━━ Passage for review ━━

SC TO-T/A 1 c06617a3sctovtza.htm AMENDMENT TO TENDER OFFER sctovtza
 

 
 
SECURITIES AND EXCHANGE COMMISSION
WASHINGTON, D.C. 20549
 
SCHEDULE TO/A
(Amendment No. 3)
Tender Offer Statement Under Section 14(d)(1) or 13(e)(1)
of the Securities Exchange Act of 1934
 
WOODHEAD INDUSTRIES, INC.
(Name of Subject Company (Issuer))
MLX ACQUISITION CORP.
a wholly-owned subsidiary of
MOLEX INCORPORATED
(Names of Filing Persons (Offerors))
 
COMMON STOCK, PAR VALUE $1.00 PER SHARE
(Title of Class of Securities)
 
979438108
(CUSIP Number of Class of Securities)
 
Ana Rodriguez
Associate General Counsel
Molex Incorporated
2222 Wellington Court
Lisle, Illinois 60532
(630) 969-4550

(Name, Address and Telephone Number of Person Authorized to
Receive Notices and Communications on Behalf of Filing Persons)
 
Copy To:
Michael M. Froy, Esq.

━━━

## Task
Using the tender offer amendment above, answer these three questions, numbering the answers the same way.
1. What is the amendment number of this Schedule TO/A?
2. Of which company is MLX Acquisition Corp. a wholly-owned subsidiary?
3. What job title is given for Ana Rodriguez?

━━ Recorded information ━━

Computed values

PBEsol predicts that a W substitutional on Nb in NbTa$_2$N$_3$ in P$\bar{6}$2m (sublattice concentration 1/6) has a lattice constant a of 5.182 Å, a lattice constant c of 5.786 Å, a mean distance from the doped site to its 6 nearest neighbours of 2.133 Å and a change in volume per atom of -0.325 %.
r2SCAN predicts that a (10$\bar{1}$0)-oriented surface of CrTiP in P$\bar{6}$2m (slab thickness = 22.2 Å) (remark: doubtful: it includes the strain energy of another functional's geometry) has a surface energy of 2.7 J/m².
PBEsol predicts that a (110)-oriented surface of osbornite (titanium mononitride) (slab thickness = 7.5 Å) (remark: doubtful: it includes the strain energy of another functional's geometry) has a surface energy of 3.0 J/m².
PET-OMAD-S (machine-learned potential) predicts that a (11$\bar{2}$0)-oriented surface of CdSiCS in P3m1 (slab thickness = 8.3 Å) has a surface energy of 0.5 J/m².
PET-MAD-S 1.6 (machine-learned potential) predicts that a Ta substitutional on Mo in MoWSe$_2$Te$_2$ in P$\bar{6}$m2 (sublattice concentration 1/4) (remark: doubtful: it includes the strain energy of another functional's geometry) has a substitution energy of -0.3 eV.
SCAN gives a Cl substitutional on O (4-fold site) in Be$_4$TeO$_7$ in F$\bar{4}$3m (sublattice concentration 1/28) (remark: doubtful) a net spin moment of the cell of 0.405 μB and a largest spin moment on one atom of 0.030 μB.
HSE06 gives a (0001)-oriented surface of β-germanium(IV) nitride (slab thickness = 7.7 Å) an ionization potential of 6.8 eV.
r2SCAN gives Al$_3$PAs$_2$ in I$\bar{4}$m2 a lattice constant a of 3.966 Å and a lattice constant c of 16.82 Å.
PBEsol gives AgK$_2$As in Cmcm an energy of formation of -0.4 eV per atom.
WC gives a neutral Si monovacancy (site 1 of 6) in Ti$_3$ZrSi$_8$ in Cm (24-atom supercell, referenced to the pure elements) (remark: doubtful: it includes the strain energy of another functional's geometry) a defect formation energy of 1.4 eV.
PET-OMat-S (machine-learned potential) gives an Al substitutional on Si (site 3 of 5) in GeSi$_5$N$_8$ in Pm (sublattice concentration 1/10) a substitution energy of 0.7 eV.
PBEsol predicts that a (100)-oriented surface of GaIn$_2$As$_3$ in I$\bar{4}$m2 (slab thickness = 6.3 Å) has an ionization potential of 4.9 eV.
PET-OMAD-S+D3(BJ) (machine-learned potential) gives BiSbSeTe$_2$ in R3m a bulk modulus of 46 GPa.
PBE gives a neutral Zr monovacancy in ZrHf$_2$C$_2$N in P3m1 (+2.4% biaxial strain in the (0001) plane, 24-atom supercell) a mean outward shift of the defect site's first shell of neighbours of 0.109 Å and a largest shift of a host atom of 0.137 Å.
PET-OMat-S (machine-learned potential) gives a (010)-oriented surface of FeB-type titanium monosilicide in Pnma (slab thickness = 3.6 Å) a surface energy of 1.9 J/m².
r2SCAN predicts that a nanosheet of monoclinic ordered GeS₀.₂₅Se₀.₂₅Te₀.₅ in Pm (1 monolayer) (remark: doubtful) has a mean electron mass of 0.27 electron masses.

━━━

## Answer for this exercise
1. Amendment No. 3
2. Molex Incorporated
3. Associate General Counsel